IMDB: http://www.imdb.com/title/tt2359024/combined

Jason says: “Say this for BLUE RUIN: It starts from a different place that many movies of its type, and that starting point means that even when it doesn’t necessarily go in a unique direction, it still winds up in a new place. Going unexpected places in and of itself is certainly a good thing for a thriller like this, but it still needs some navigation, and writer/director Jeremy Saulnier is an impressively sure hand on the wheel.

“That starting place is a beach in Maryland where Dwight (Macon Blair) lives out of his car, unless he can break into a house whose owners are on vacation. The police are familiar with him, but when one approaches him, it’s not to arrest him for vagrancy, but to inform him that Carl Cleland (Brent Werzner), the man who killed his father, has been released from prison. This, apparently, is what Dwight needs to be shaken out of his slumber, but quests for vengeance seldom go unanswered, and the Clelands are a big, mean, redneck family while Dwight just has a sister (Amy Hargreaves) living a quiet middle class life.

“Most people overlook homeless guys like the Dwight we meet at the beginning of the movie, maybe treating them with a little bit of wariness in case they suddenly turn violent and lash out randomly. Saulnier and actor Macon Blair do a fine job of simultaneously embracing and subverting that expectation, and in large part they do it without much more than Blair’s eyes to work with, at least on the surface: With the bulk of Dwight’s face hidden behind an unkempt beard, it’s very easy to see the wild animal who has wandered into the human world in his eyes, afraid of everything around him but ready to activate the first part of the fight-or-flight reflex at a moment’s notice. At other times, though, he projects the image of a boy who still hasn’t been able to get over losing his father, and that helps to make him our homeless guy with just a loose connection to civilization. He’s never going to be a true hero, but Blair makes it very easy for us to put ourselves in his shoes.

“Of course, it doesn’t hurt that he’s positioned as being opposite monsters, either. Brent Werzner and Kevin Kolack, among others, make entertainingly nasty antagonists, with Eve Plumb and Stacy Rock not a whole lot more likable as the ladies of the family. On the other side, Amy Hargreaves really seems to nail the combination of relief and frustration at seeing her brother for the first time in years here, especially since that serves as the background for everything else that’s going on. There’s also a really nice supporting performance by Devin Ratray in there, playing a guy who might be comic relief or might be an ultra-grim scene-stealer in another movie, but here does a nice job of facilitating things without seeming too much like a plot device.

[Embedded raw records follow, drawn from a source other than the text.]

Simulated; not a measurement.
{"molecule": "Mo(NtBu)(OH)2", "what": "How (tert-butylimido)dihydroxomolybdenum ionises, takes up an electron and breaks into ions, in the gas", "formula": "C4H11MoNO2", "ligands": {"NtBu": "tert-butylimido", "OH": "hydroxo"}, "about": "Each species is calculated as one molecule in vacuum, in its lowest form found. Molecules are chosen to fill series, and some have never been made.", "series": ["The ions of M(NtBu)(OH)2, in the gas", "The ions of Mo(NtBu)X2, in the gas", "The ions of Mo(NtBu)ₙ(OH)2, in the gas", "The ions of Mo(NtBu)(OH)ₙ, in the gas", "Ions by the loss of NtBu from M(NtBu)(OH)2, in the gas", "Ions by the loss of NtBu from Mo(NtBu)X2, in the gas", "Ions by the loss of NtBu from Mo(NtBu)(OH)ₙ, in the gas", "Ions by the loss of OH from M(NtBu)(OH)2, in the gas", "Ions by the loss of X from Mo(NtBu)X2, in the gas", "Ions by the loss of OH from Mo(NtBu)ₙ(OH)2, in the gas"], "method": {"program": "PySCF 2.15.1, with density fitting. Our own code converges most of its orbitals, by direct minimisation, moves the atoms, and does some of its sums in a faster order.", "structures": "Relaxed in ωB97X-D3(BJ) and def2-TZVP (def2-SVP on C and H past 12 atoms), with core potentials beyond Kr, and with diffuse s and p functions for an anion. Differences of its forces gave the harmonic vibrations.", "search": "A neutral's shapes, conformers and spins were searched with the learned potential OrbMol-v2, and then with DFT. Each ion was relaxed in its likely spins, first in def2-SVP, from the neutral's structure, from forms that the potential proposed and, with up to 8 atoms, from stretched and bent ones. It's the lowest form that any start reached, even if its bonds changed. Other isomers weren't searched for, and may lie lower.", "energies": "Differences of single points on those structures, with all electrons and scalar relativity (X2C), in x2c-TZVPPall with diffuse s, p and d functions (on H, x2c-TZVPall with a diffuse s). Each electronic state is the lowest found in ωB97X-D3(BJ), and the other methods start from it. Open shells are unrestricted, and so is a singlet where that was found to lower it. The main method is ωB97M-V, whose VV10 term is added after convergence, and B2GP-PLYP is a double hybrid. Each species has the spin that is lowest in ωB97M-V, unless all three other functionals put another lower. PBE0, and r²SCAN more so, tend to spread a hole or an extra electron too widely, which makes such ions too stable. An anion counts only if it holds its electron, in ωB97M-V and at its own structure, since the energy of one that doesn't depends on the basis.", "shared_terms": "Every method's value includes the same spin–orbit shift, from two-component X2C with Boettger's screening, in a split-valence basis, with 30% exact and 70% non-collinear Slater exchange, whose spin part is scaled where a transition metal's spin would otherwise change. In tests that scaling itself lowered a state by up to 0.14 eV (2% of an ionisation energy), and which states had it isn't recorded. The shift can also miss much of a degenerate level's lowering, which matters most in small radicals of heavy metals. Adiabatic values and thresholds are for 0 K, with the same unscaled zero-point energies. Vertical ones have none. An affinity is positive where the anion lies below the neutral.", "neutrals_whose_search_was_refined_in_PBE0-D3(BJ)_in_dft": ["OH"]}, "checks_against_measurements": ["On 24 measured vertical ionisation energies of transition metals' compounds (d⁰ and d¹⁰ halides and oxides, metallocenes and two carbonyls), ωB97M-V is off by a mean of 0.22 eV (2.3%), which passes the limit of 5% that was set beforehand, as do its trends. It had no case like this one, so this counts as unchecked.", "On 23 measured adiabatic ionisation energies of transition metals' compounds (small oxides, carbonyls, Cp compounds and three monofluorides), ωB97M-V is off by a mean of 0.22 eV (2.9%), which passes the limit of 5% that was set beforehand, as do its trends. It had no case like this one, so this counts as unchecked.", "On 35 measured adiabatic electron affinities of transition metals' compounds (mostly oxides and carbonyls, with only two halides), ωB97M-V is off by a mean of 0.21 eV (9.9%), which passes the limit of 12% that was set beforehand, as do its trends. That is provisional, since 1 more, among the 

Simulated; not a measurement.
{"formula": "Li3Y3HfS8", "space_group": "R-3m", "property": "spin–orbit splittings at the band edges", "method": {"name": "r²SCAN with spin–orbit coupling", "program": "dft", "known_error": "In our tests on 11 semiconductors with no atom heavier than tellurium, r²SCAN's split-off energies were typically 5% under the measured ones (in Carrier and Wei, arXiv:cond-mat/0403409), while its gaps are usually too narrow, and its spin splittings have had only one test against measurement (Sakano et al., arXiv:1205.3005)."}, "notes": ["The bands, and so the gap, were made self-consistent with spin–orbit coupling, with no atom moved.", "The crystal has an inversion, which with time reversal keeps every level twofold, so no band's spins are split.", "Coordinates of k are in the reciprocal axes of the conventional cell.", "The remaining notes are on the crystal's structure and ground state.", "The gap in r²SCAN is typically 20 to 30% too narrow, by our tests."], "caution": "Some of these results are doubtful; see the notes after them.", "structure": {"cell": {"a": 7.749, "c": 18.444}, "sites": [["Li", "9d", 0.5, 0, 0.5], ["Y", "9e", 0.5, 0, 0], ["Hf", "3a", 0, 0, 0], ["S", "6c", 0, 0, 0.25], ["S", "18h", 0.1566, 0.8434, 0.0798]], "relaxed_in": "r²SCAN", "starting_structure": "a calculated one from the Alexandria database"}, "values": {"r²SCAN_gap_without_the_coupling_eV": 2.07, "r²SCAN_gap_with_the_coupling_eV": 2.06, "valence_top_at": "near k = (0.08, 0.08, 0)", "conduction_bottom_at": "Γ", "valence_spin_splitting_meV": 0, "valence_spin_splitting_coefficient_α_eV_Å": 0, "conduction_spin_splitting_meV": 0, "conduction_spin_splitting_coefficient_α_eV_Å": 0}, "ground_state": {"method": "r²SCAN", "program": "dft", "energy_above_hull_meV_per_atom": 0, "magnetic_order": "none"}, "notes_on_the_results": {"notes": ["Without the coupling, the conduction edge at Γ has three levels within 193 meV. With it, the second pair of levels there lies 183 meV higher than the first, and the third 218 meV higher. The closest fit to one threefold level has a split-off energy of 59 meV. That doesn't count as a value, since unrelated levels can fit an energy so far under their spread by chance.", "Without the coupling, the valence edge isn't a threefold level that lies clear of the other bands, so it gets no split-off energy."]}, "run_times": {"this_property": ["r²SCAN+SOC single point with band energies (15 atoms, 3×3×3 k-mesh, with a search for the band edges over many further k-points): 4 s on 16 vCPUs (AMD EPYC)."]}}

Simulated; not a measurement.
{"material": "amorphous SiO₂/largely crystalline HfO₂ with an oxide layer of Hg, at 3.6×10¹⁴ cations/cm²", "family": "thinner and thicker dipole layers between amorphous silica and largely crystalline hafnia", "design": {"dopant": "Hg", "codopant": null, "share": 50, "cations": 4}, "added_cations_1e14_per_cm2": {"Hg": 3.63}, "method": "Learned potentials made this structure. NEP89 quenched the two films, and PET-MAD relaxed them, and then, with every mass set to 25 u, melted the middle of the stack at 5000 K, held it at 3200 K for 4.5 ps, cooled it to 1400 K in 9 ps and then to 100 K, and relaxed it. r²SCAN at 500 eV (PAW, Γ point, dipole correction) then relaxed it for up to 12 steps, towards 0.12 eV/Å. Atoms tagged 0 stayed where the potentials put them, and those tagged 2 moved as one body. The undoped stacks' and crystalline oxides' values were calculated beforehand in the DFT code, with the same PAW files. A threshold shift is the vacuum step of a blank, which is the same stack with a layer of HfO₂, less this stack's. The blank's layer has as many cations as this one. What HSE06 adds to the blank is taken from a blank with eight. No cell was tested for whether bonds still join the silica to the hafnia.", "check_against_measurements": "At this dose the method failed its check. With La, Al and Y, mean shifts from the blank were 0.165 V off, where predicting no shift gives 0.166, though the three came out in the measured order. From the stack with no layer, which wasn't the check's zero, they were 0.05 V off. The measured values were interpolated or scaled from other doses, and the other elements and quantities are unchecked at this one. No measured shift was compared for Hg.", "limits": "There is no silicon channel, gate metal or fixed charge, and the layer was put at the interface by hand. The potentials have no explicit long-range electrostatics. PET-MAD's energies favour large dipoles more than r²SCAN's do, so it probably exaggerates differences between layers. The slab's free faces can set its gap. The melt's height is fixed by an assumed volume for each oxide, which the added thickness mostly repeats.", "note": "This is one small glass. Its step scatters from glass to glass by 0.6 to 1.2 V, depending on the layer, so only the mean of many is a prediction. A state's shares are as the DFT code divides it among the atoms, and another division would give other shares.", "zero_of_the_shifts": "The blank only adds HfO₂ to HfO₂, which should shift nothing, yet its vacuum step lies 0.21 ± 0.05 V from that of the stack with no layer, for an unknown cause. So the zero of these shifts is unsure by about that much, and those from the blank were mostly more negative than the measured ones.", "threshold_shift_of_all_cells_V": {"mean": -0.625, "standard_error": 0.087, "cells": 96, "mean_from_the_stack_with_no_layer": -0.365}, "left_out_of_the_mean_because": "the gap was under 0.2 eV", "r2SCAN": {"vacuum_step_hafnia_less_silica_eV": 0.09, "slab_gap_eV": 0.096, "highest_filled_state_shares": {"Si": 0.0, "O": 0.95, "Hf": 0.05, "Hg": 0.0}, "lowest_empty_state_shares": {"Si": 0.02, "O": 0.49, "Hf": 0.02, "Hg": 0.47}, "threshold_shift_V": -1.411, "largest_force_left_eV_per_angstrom": 0.292, "dopants": {"Hg": {"effective_coordination_number": 3.15, "oxygen_bond_angstrom": 2.185, "share_of_its_oxygens_on_Si": 0.5, "share_of_its_oxygens_on_Hf": 0.93}}, "Si_O_Si_bridges": 38, "oxygens_on_one_Si": 20, "O_O_bonds": 0}, "structure_from_the_learned_potentials": {"cell_angstrom": [10.5, 10.5, 28.0], "elements": "Si Si O O O O Si Si O Si Si Si O O Si O O O O O Si Si Si O Si Si O O Si Si O Si O O O O O Si Si O O O O O O O O O O O Si O Si O O O Si O O O Si O O O O O O O O Si Si O O O O O Hf Hf Hf O O O Hf O O O O O Hf O Hf O Hf O O O O Hf O O Hf O Hf Hf Hf O O Hf Hf O Hf O O O O O Hf O O O O O Hf Hf Hf O Hf O Hf O O O O O O Hf O O O O O Hf O Hf O O Hg Hg Hg O O Hg", "tags": "11101110100010000010101010011111000100001110011001001010010111100110010111211111121212222121212112221222111211222212111221212112221111222222112111111111", "positions_angstrom": [[0.463, 0.801, 14.958], [8.307, 0.881, 9.377], [2.004, 5.804, 9.77], [2.651, 1.291, 7.355], [5.254, 8.467, 12.385], [6.509, 9.666, 19.058], [2.564, 0.215, 12.678], [8.625, 1.405, 6.246], [3.618, 4.234, 11.216], [2.862, 2.906, 7.286], [1.826, 6.92, 8.639], [10.411, 3.842, 6.196], [5.046, 4.425, 13.366], [6.499, 3.457, 7.519], [7.624, 4.631, 7.563], [4.256, 3.054, 6.364], [7.015, 5.874, 6.739], [8.949, 10.359, 5.823], [5.324, 0.943, 17.391], [7.37, 8.236, 5.698], [5.76, 0.424, 15.911], [3.783, 0.12, 7.393], [2.538, 4.302, 10.04], [3.461, 9.398, 6.362], [6.196, 7.416, 11.588], [7.291, 8.768, 8.904], [8.755, 1.414, 7.889], [5.451, 6.922, 14.766], [7.107, 6.767, 14.292], [7.815, 3.885, 10.432], [0.13, 2.283, 14.48], [8.897, 3.48, 17.5], [2.096, 7.242, 5.492], [6.136, 8.044, 8.014], [7.091, 1.838, 5.76], [5.776, 1.65, 14.864], [9.135, 4.276, 7.109], [0.604, 6.722, 5.98], [6.324, 7.329, 6.55], [3.176, 3.6, 8.744], [7.942, 8.072, 14.673], [7.298, 7.814, 17.247], [7.905, 2.278, 10.078], [7.843, 4.937, 9.127], [9.776, 2.42, 5.614], [7.134, 8.044, 10.375], [1.594, 8.435, 9.294], [1.421, 3.504, 6.779], [3.222, 7.095, 7.815], [9.005, 4.33, 11.382], [3.409, 7.758, 6.337], [8.639, 8.682, 7.945], [5.08, 4.705, 11.726], [4.869, 7.239, 5.828], [2.519, 9.602, 11.431], [10.0, 7.893, 5.715], [8.78, 8.806, 6.296], [1.472, 0.694, 9.774], [7.026, 10.352, 9.152], [6.321, 3.896, 11.113], [1.212, 1.854, 10.935], [8.077, 2.909, 13.464], [1.27, 3.377, 10.381], [5.224, 0.85, 7.168], [3.758, 9.966, 8.854], [10.407, 1.872, 11.842], [2.513, 1.647, 11.937], [0.204, 5.249, 5.359], [0.657, 6.54, 7.597], [2.364, 9.801, 9.808], [5.748, 2.313, 6.647], [9.342, 10.44, 10.177], [5.086, 9.519, 15.562], [1.473, 2.414, 18.9], [8.008, 2.548, 22.635], [2.99, 6.654, 13.772], [4.092, 5.349, 14.922], [1.778, 4.396, 17.824], [8.751, 8.789, 16.352], [1.585, 6.201, 18.652], [9.141, 10.078, 18.016], [2.758, 6.053, 22.629], [0.968, 6.935, 14.444], [10.45, 2.551, 22.578], [6.458, 2.486, 19.027], [8.01, 6.047, 22.63], [2.751, 9.552, 22.633], [10.403, 7.804, 20.622], [9.154, 7.8, 22.208], [5.386, 4.382, 16.209], [6.567, 9.548, 21.108], [9.096, 2.105, 18.45], [9.155, 0.797, 22.21], [0.998, 0.777, 16.497], [7.681, 4.295, 20.819], [0.257, 5.2, 13.811], [7.79, 4.523, 17.973], [3.902, 0.799, 22.208], [5.154, 0.798, 20.624], [7.683, 0.796, 20.822], [6.858, 3.454, 14.91], [5.154, 7.797, 20.621], [3.902, 7.801, 22.205], [3.904, 4.3, 22.21], [5.717, 7.918, 18.401], [2.462, 8.252, 15.58], [7.583, 5.341, 14.816], [1.318, 6.053, 21.102], [1.893, 7.962, 17.584], [10.388, 4.026, 17.24], [6.568, 6.047, 21.107], [7.682, 7.799, 20.82], [5.154, 4.298, 20.625], [10.405, 0.799, 20.622], [0.055, 7.694, 16.298], [10.45, 6.052, 22.575], [4.059, 8.471, 14.259], [6.016, 6.065, 19.022], [2.448, 5.161, 16.067], [2.432, 7.804, 20.814], [2.433, 0.802, 20.817], [7.316, 0.029, 16.322], [6.567, 2.545, 21.108], [9.907, 3.553, 13.026], [1.315, 9.553, 21.103], [8.079, 2.727, 16.267], [0.263, 0.769, 18.354], [10.446, 9.553, 22.578], [1.318, 2.552, 21.105], [2.756, 2.552, 22.634], [1.383, 9.558, 18.787], [3.713, 3.807, 18.22], [3.85, 7.93, 17.82], [3.914, 10.371, 13.436], [5.192, 9.548, 22.576], [9.155, 4.297, 22.206], [5.198, 2.548, 22.582], [5.2, 6.052, 22.581], [8.003, 9.548, 22.641], [2.432, 4.301, 20.819], [0.258, 8.051, 13.06], [5.763, 4.245, 18.286], [10.404, 4.298, 20.62], [7.397, 0.792, 18.234], [7.192, 6.729, 12.657], [9.652, 10.306, 14.988], [6.022, 0.188, 12.407], [3.711, 1.58, 18.71], [8.268, 0.569, 13.544], [1.428, 0.089, 13.818], [5.197, 6.219, 11.132], [9.957, 9.206, 11.658]]}, "structure_after_r2SCAN": {"cell_angstrom": [10.5, 10.5, 28.0], "elements": "Si Si O O O O Si Si O Si Si Si O O Si O O O O O Si Si Si O Si Si O O Si Si O Si O O O O O Si Si O O O O O O O O O O O Si O Si O O O Si O O O Si O O O O O O O O Si Si O O O O O Hf Hf Hf O O O Hf O O O O O Hf O Hf O Hf O O O O Hf O O Hf O Hf Hf Hf O O Hf Hf O Hf O O O O O Hf O O O O O Hf Hf Hf O Hf O Hf O O O O O O Hf O O O O O Hf O Hf O O Hg Hg Hg O O Hg", "tags": "11101110100010000010101010011111000100001110011001001010010111100110010111211111121212222121212112221222111211222212111221212112221111222222112111111111", "positions_angstrom": [[0.837, 0.879, 14.846], [8.328, 0.864, 9.383], [2.024, 5.817, 9.779], [2.651, 1.291, 7.355], [5.719, 8.659, 12.297], [6.875, 9.874, 18.776], [2.837, 0.21, 12.549], [8.625, 1.405, 6.246], [3.77, 4.339, 11.159], [2.862, 2.906, 7.286], [1.826, 6.92, 8.639], [10.411, 3.842, 6.196], [5.228, 4.447, 13.32], [6.499, 3.457, 7.519], [7.624, 4.631, 7.563], [4.256, 3.054, 6.364], [7.015, 5.874, 6.739], [8.949, 10.359, 5.823], [5.806, 1.318, 17.006], [7.37, 8.236, 5.698], [6.179, 0.458, 15.714], [3.783, 0.12, 7.393], [2.624, 4.347, 10.05], [3.461, 9.398, 6.362], [6.487, 7.434, 11.543], [7.291, 8.768, 8.904], [8.755, 1.414, 7.889], [5.794, 6.985, 14.665], [7.439, 6.837, 14.2], [7.916, 3.89, 10.405], [0.364, 2.333, 14.333], [9.28, 3.601, 17.254], [2.096, 7.242, 5.492], [6.136, 8.044, 8.014], [7.091, 1.838, 5.76], [6.229, 1.531, 14.44], [9.135, 4.276, 7.109], [0.604, 6.722, 5.98], [6.324, 7.329, 6.55], [3.176, 3.6, 8.744], [8.306, 8.134, 14.524], [7.676, 7.885, 17.086], [7.969, 2.27, 10.106], [7.843, 4.937, 9.127], [9.776, 2.42, 5.614], [7.369, 7.97, 10.3], [1.581, 8.426, 9.299], [1.421, 3.504, 6.779], [3.222, 7.095, 7.815], [9.179, 4.374, 11.26], [3.409, 7.758, 6.337], [8.639, 8.682, 7.945], [5.219, 4.782, 11.705], [4.869, 7.239, 5.828], [2.702, 9.564, 11.371], [10.0, 7.893, 5.715], [8.78, 8.806, 6.296], [1.501, 0.653, 9.761], [7.026, 10.352, 9.152], [6.45, 3.958, 11.116], [1.384, 1.828, 10.905], [8.293, 2.964, 13.242], [1.39, 3.417, 10.52], [5.224, 0.85, 7.168], [3.758, 9.966, 8.854], [10.579, 1.822, 11.804], [2.767, 1.63, 11.785], [0.204, 5.249, 5.359], [0.657, 6.54, 7.597], [2.399, 9.764, 9.779], [5.748, 2.313, 6.647], [9.286, 10.417, 10.272], [5.402, 9.588, 15.522], [1.864, 2.576, 18.67], [8.484, 2.728, 22.391], [3.335, 6.747, 13.666], [4.382, 5.436, 14.862], [2.106, 4.514, 17.716], [9.141, 8.816, 16.254], [1.957, 6.319, 18.54], [9.55, 10.232, 17.784], [3.234, 6.232, 22.385], [1.309, 6.935, 14.366], [10.926, 2.731, 22.334], [6.882, 2.641, 18.799], [8.486, 6.226, 22.386], [3.227, 9.732, 22.388], [10.879, 7.983, 20.377], [9.63, 7.98, 21.964], [5.723, 4.426, 16.023], [7.043, 9.728, 20.864], [9.509, 2.269, 18.236], [9.631, 0.977, 21.966], [1.436, 0.922, 16.329], [8.157, 4.474, 20.574], [0.623, 5.212, 13.61], [8.123, 4.635, 17.604], [4.378, 0.979, 21.964], [5.63, 0.978, 20.379], [8.159, 0.975, 20.578], [7.174, 3.583, 14.844], [5.63, 7.977, 20.377], [4.378, 7.98, 21.961], [4.38, 4.48, 21.966], [6.069, 8.078, 18.217], [2.744, 8.388, 15.447], [7.955, 5.379, 14.656], [1.794, 6.232, 20.858], [2.24, 8.057, 17.48], [10.754, 4.174, 16.975], [7.044, 6.226, 20.863], [8.158, 7.979, 20.576], [5.63, 4.478, 20.381], [10.881, 0.979, 20.378], [0.424, 7.711, 16.197], [10.926, 6.232, 22.331], [4.321, 8.532, 14.256], [6.443, 6.233, 18.783], [2.692, 5.351, 15.923], [2.908, 7.983, 20.57], [2.909, 0.982, 20.572], [7.716, 0.055, 16.078], [7.043, 2.725, 20.864], [10.218, 3.652, 12.811], [1.791, 9.732, 20.859], [8.476, 2.726, 16.041], [0.67, 0.919, 18.194], [10.922, 9.732, 22.333], [1.794, 2.731, 20.861], [3.232, 2.732, 22.39], [1.81, 9.715, 18.581], [4.089, 3.951, 17.969], [4.211, 7.948, 17.599], [4.173, 10.361, 13.335], [5.668, 9.728, 22.331], [9.631, 4.476, 21.961], [5.674, 2.728, 22.338], [5.676, 6.232, 22.337], [8.479, 9.728, 22.396], [2.908, 4.481, 20.574], [0.544, 8.055, 13.009], [6.145, 4.404, 18.146], [10.88, 4.477, 20.376], [7.82, 0.972, 17.971], [7.488, 6.725, 12.569], [10.054, 10.31, 14.868], [6.37, 0.152, 12.682], [4.245, 1.798, 18.61], [8.826, 0.989, 13.676], [1.729, 0.157, 13.692], [5.348, 6.336, 11.217], [10.099, 9.199, 11.688]]}, "run_times": ["melt and quench of 2 cells with the learned potential PET-MAD, 64 runs (152 atoms): 1,968 to 5,319 s each on 4 vCPUs (AMD EPYC, Intel Xeon).", "r²SCAN relaxation, 122 runs (152 atoms): 125 to 1,780 s each on 16 vCPUs (AMD EPYC, Intel Xeon).", "HSE06 single point, 4 runs (152 atoms): 335 to 426 s each on 16 vCPUs (AMD EPYC)."]}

“Don’t necessarily get too attached to everyone, though; Saulnier recognizes early on that this fight is going to be nasty and doesn’t spend a whole lot of time having Dwight and the Clelands circle each other. Much of the movie is a figurative knife fight – with portions where that becomes rather literal – bloody and violent, and tending to wear its participants out. The violence is nasty and often shocking, but never cheaply so: Saulnier is committed to the narrative of revenge as cyclic and destructive, and as much as the movie is thrilling, it never loses sight of how horrible all around what is going on is.

“It’s a darn good-looking movie, too. Saulnier photographs it himself, and he often favors daytime scenes washed out and a deep dark of night. He captures the clutter and messiness that often characterizes the rural south in movies, but there’s also a sparseness to the picture that helps reduce whole world to Dwight and the Clelands. This isn’t a horror movie, but Saulnier sets up a constant feeling of suspense and dread from the stark way he presents the movie visually even while doling information out in an effectively miserly fashion.

“It’s not terribly elaborate, but it doesn’t have to be: Jeremy Saulnier and Macon Blair are at the tops of their games, and the movie is structured so that it doesn’t need a whole lot more if they deliver. They do, and since everyone else is doing their thing well, BLUE RUIN turns out to be a terrific little thriller. 5 cats

“Seen 30 March 2014 in the Brattle Theatre (BUFF 16, DCP).”